Science Tells Us Luck is Real – and We Help to Create It!
Fresh on the heels of a 2020 that most of us would rather forget, writing about “luck” might seem like an odd topic. But, with St. Patrick’s Day fast approaching, the subject of luck is bound to come up in conversation.
In the spirit of St. Patrick’s Day, let’s explore where the expression “luck of the Irish” comes from. Here are two leading theories:
- According to IrishCentral.com, the expression dates to the 19th century gold and silver rushes in America where the saying was used to describe some of the most famous and successful miners who were of Irish and Irish American descent. There’s a debate as to whether it’s intended to be a compliment (connoting a propensity for good fortune) or an offense (referring to “dumb” luck).
- Others believe the concept of luck and the Irish dates back thousands of year before that, specifically to the shamrock as a revered pagan symbol of luck and later as a token of good luck.
Whatever its origins, scientists tell us that what we commonly think of as “luck” is a very real phenomenon—something that can be learned and that is closely related to being optimistic and having a positive mindset.
Think about that the next time your personal relationships or even your business takes a turn for the worse. Do you always feel as though you’re destined to fail or that your destined to succeed? Clearly, with researchers telling us we create our own good fortune, how we think and act really does matter.
So this year, let’s think about those things and take actions that are most likely to bring about positive results for ourselves, our families, our neighbors, and even strangers we’re yet to meet. And if we’re being honest, I think we always knew that we shouldn’t be waiting for luck to find us. Instead, we should be making our own.
In the meantime, enjoy these interesting facts about St. Patrick’s Day that you might not have known. Cheers!
ST. PATRICK’S DAY FUN FACTS
- Originating in the 1600s as a religious observance to commemorate the life of Saint Patrick and the arrival of Christianity in Ireland, Patrick’s Day is celebrated on the anniversary of his death, March 17, 461 AD.
- Over the centuries, St. Patrick’s Day has become a symbol of Irish heritage and culture. Now celebrated all over the world, it wasn’t until the early 18th century, when Irish immigrants brought the tradition of St. Patrick’s Day over to the American colonies, that it became the celebration we are familiar with today.

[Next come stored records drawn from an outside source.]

compound  symmetry  case  theory  remark  result
single Ir adatom on fcc Co(111)  -  -  transition-state theory on r2SCAN+rVV10 with RPBE's prefactor  this method missed its lab check on barriers; only a scale, as the barrier is under 3 kT  adatom hop rate per path along the easy diffusion direction at 25 °C 7.2e+11 s⁻¹; adatom hop rate per path along the easy diffusion direction at 100 °C 8.7e+11 s⁻¹; adatom hop rate per path along the easy diffusion direction at 250 °C 1.1e+12 s⁻¹; adatom hop rate per path along the easy diffusion direction at 400 °C 1.2e+12 s⁻¹
gas-phase reaction ZrBr4 + H2S → ZrBr3(SH) + HBr  -  -  transition-state theory on ωB97M-V//PBE0-D3(BJ)  not checked against measurements; the barrier from the reactants' complex may be much higher  base-10 logarithm of the per-molecule reaction rate in s⁻¹ at 200 °C and p(co-reactant) = 100 Pa -4.4; base-10 logarithm of the per-molecule reaction rate in s⁻¹ at 300 °C and p(co-reactant) = 100 Pa -3.0; base-10 logarithm of the per-molecule reaction rate in s⁻¹ at 400 °C and p(co-reactant) = 100 Pa -2.0
α-cristobalite SiO2(101) (4.9 single silanols per nm²) with adsorbed VOCl3  -  adsorbed as the whole molecule, 0.61 per square nanometre  r2SCAN+rVV10  -  net Bader charge of the adsorbate -0.05 e; vacuum level shift upon adsorption 0.19 eV
the (33-61) twin boundary in WC-type WC  -  -  PBEsol + Landauer transport  the same calculation in r2SCAN missed its lab check on pure metals' clean boundaries  resistance-area product 9.47 fΩ m²; average electron reflection coefficient 74.1 %; conductance per area from the Landauer formula 0.07826 ×10¹⁵ S/m²
bare W(110)  -  reaction Hf(NMe2)4 → C8H23HfN4* + H* (by C-H scission; Hf(NMe2)4 = tetrakis(dimethylamido)hafnium) at a full inhibitor layer of butylamine (bound by BuNH2 → C4H10N* + ½ H2; 6.1 per nm²), 1.48 nm² cell, gas at 10 Pa  transition-state theory on optB88-vdW//r2SCAN+rVV10  not checked against measurements; from a constrained structure, not a true saddle; the final products' energy is unknown; the inhibitors move aside, over an unknown barrier; with estimated vibrations  log10(r_net / s⁻¹) per site at 150 °C, competing reactions neglected -82.3; log10(r_net / s⁻¹) per site at 250 °C, competing reactions neglected -67.9; log10(r_net / s⁻¹) per site at 350 °C, competing reactions neglected -58.1
gas-phase reaction MoOF4 + NH3 → MoOF3(NH2) + HF  -  -  transition-state theory on ωB97M(2)//PBE0-D3(BJ)  not checked against measurements; the barrier from the reactants' complex may be much higher  base-10 logarithm of the per-molecule reaction rate in s⁻¹ at 200 °C and p(co-reactant) = 100 Pa -6.1; base-10 logarithm of the per-molecule reaction rate in s⁻¹ at 300 °C and p(co-reactant) = 100 Pa -4.6; base-10 logarithm of the per-molecule reaction rate in s⁻¹ at 400 °C and p(co-reactant) = 100 Pa -3.5
zinc-blende GaAs  F-43m  K on Ga's site, charge -2, K relaxed off the site, no free-carrier scattering, 1e20 defects/cm³  HSE06 (partly with r2SCAN force constants) + T-matrix and Boltzmann transport  the same calculation in r2SCAN missed its lab check on dopants that give free carriers; the defect's scattering is probably a little low; from a small supercell, whose images affect the defect strongly; rough, as an atom is too loosely held to be harmonic  average inverse phonon lifetime due to defects at 0.5 THz 0.22 ns⁻¹; average inverse phonon lifetime due to defects at 1 THz 12 ns⁻¹; average inverse phonon lifetime due to defects at 1.5 THz 86 ns⁻¹; average inverse phonon lifetime due to defects at 2 THz 110 ns⁻¹; average inverse phonon lifetime due to defects at 3 THz 78 ns⁻¹; average inverse phonon lifetime due to defects at 4 THz 21 ns⁻¹
O(2×2)/Ru(0001) surface with hcp-site O at 1/4 ML coverage  -  surface O atom (bonded to 3 Ru, and to Al of the adsorbate; 0.2 Å above the adsorbate-free surface's top heavy atom) beside reacted AlMe3 (split into C2H6Al (on O and Ru) and CH3 (on Ru)), adsorbed at an areal density of 0.99/nm²  r2SCAN+rVV10  other products may be lower  min. O-Ru bond distance 2.07 Å; longest O-Ru bond distance 2.14 Å; O(surface)-Al(adsorbate) bond distance 1.84 Å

- Patrick was not Irish. He was born in Britain in the late 300s AD. Captured by Irish raiders when he was 16, he was kept as a slave in Ireland for six years. It’s at this time he chose to convert to Christianity. Attempting escape back to Britain, he was captured by the French. He later claimed to have had a vision while a captive of the French, which told him to bring Christianity to the predominantly pagan and druidic Irish people.
- His real name was not Patrick. He was born Maewyn Succat. He only later chose to be known as “Patricius” or Patrick when he became a priest as an adult.
- Patrick is technically not a saint as he was never canonized by the Catholic Church. In the early tradition of the Church, it was common to view “exceptionally holy people” as saints rather than going through the official process of canonization.
- Patrick’s day used to be a dry holiday in Ireland. Traditionally celebrated as a “Saint’s Feast Day,” it was a strictly religious occasion with saw most pubs closed on March 17. Only in the last fifty years or so has it been celebrated in Ireland like it is in America, with parades, drinking, and revelry.
- The shamrock became associated with St. Patrick’s because, according to Irish legend, Saint Patrick used the three-leafed plant to help explain the “Holy Trinity” of the Christian church.
- While St. Patrick gets credit for driving all the snakes out of Ireland, most likely there were never very many snakes in Ireland to begin with. Fossil records reveal that Ireland has probably been too cold throughout the centuries to support many snakes.
- Perhaps unsurprisingly, St. Patrick’s Day is one of the biggest days for bars in the United States, behind only New Year’s, Christmas, and the Fourth of July. Worldwide, some 13 million pints of Guinness will be consumed on March 17. On a related note, Cabbage shipments increase 70% in the week leading up to St. Patrick’s Day.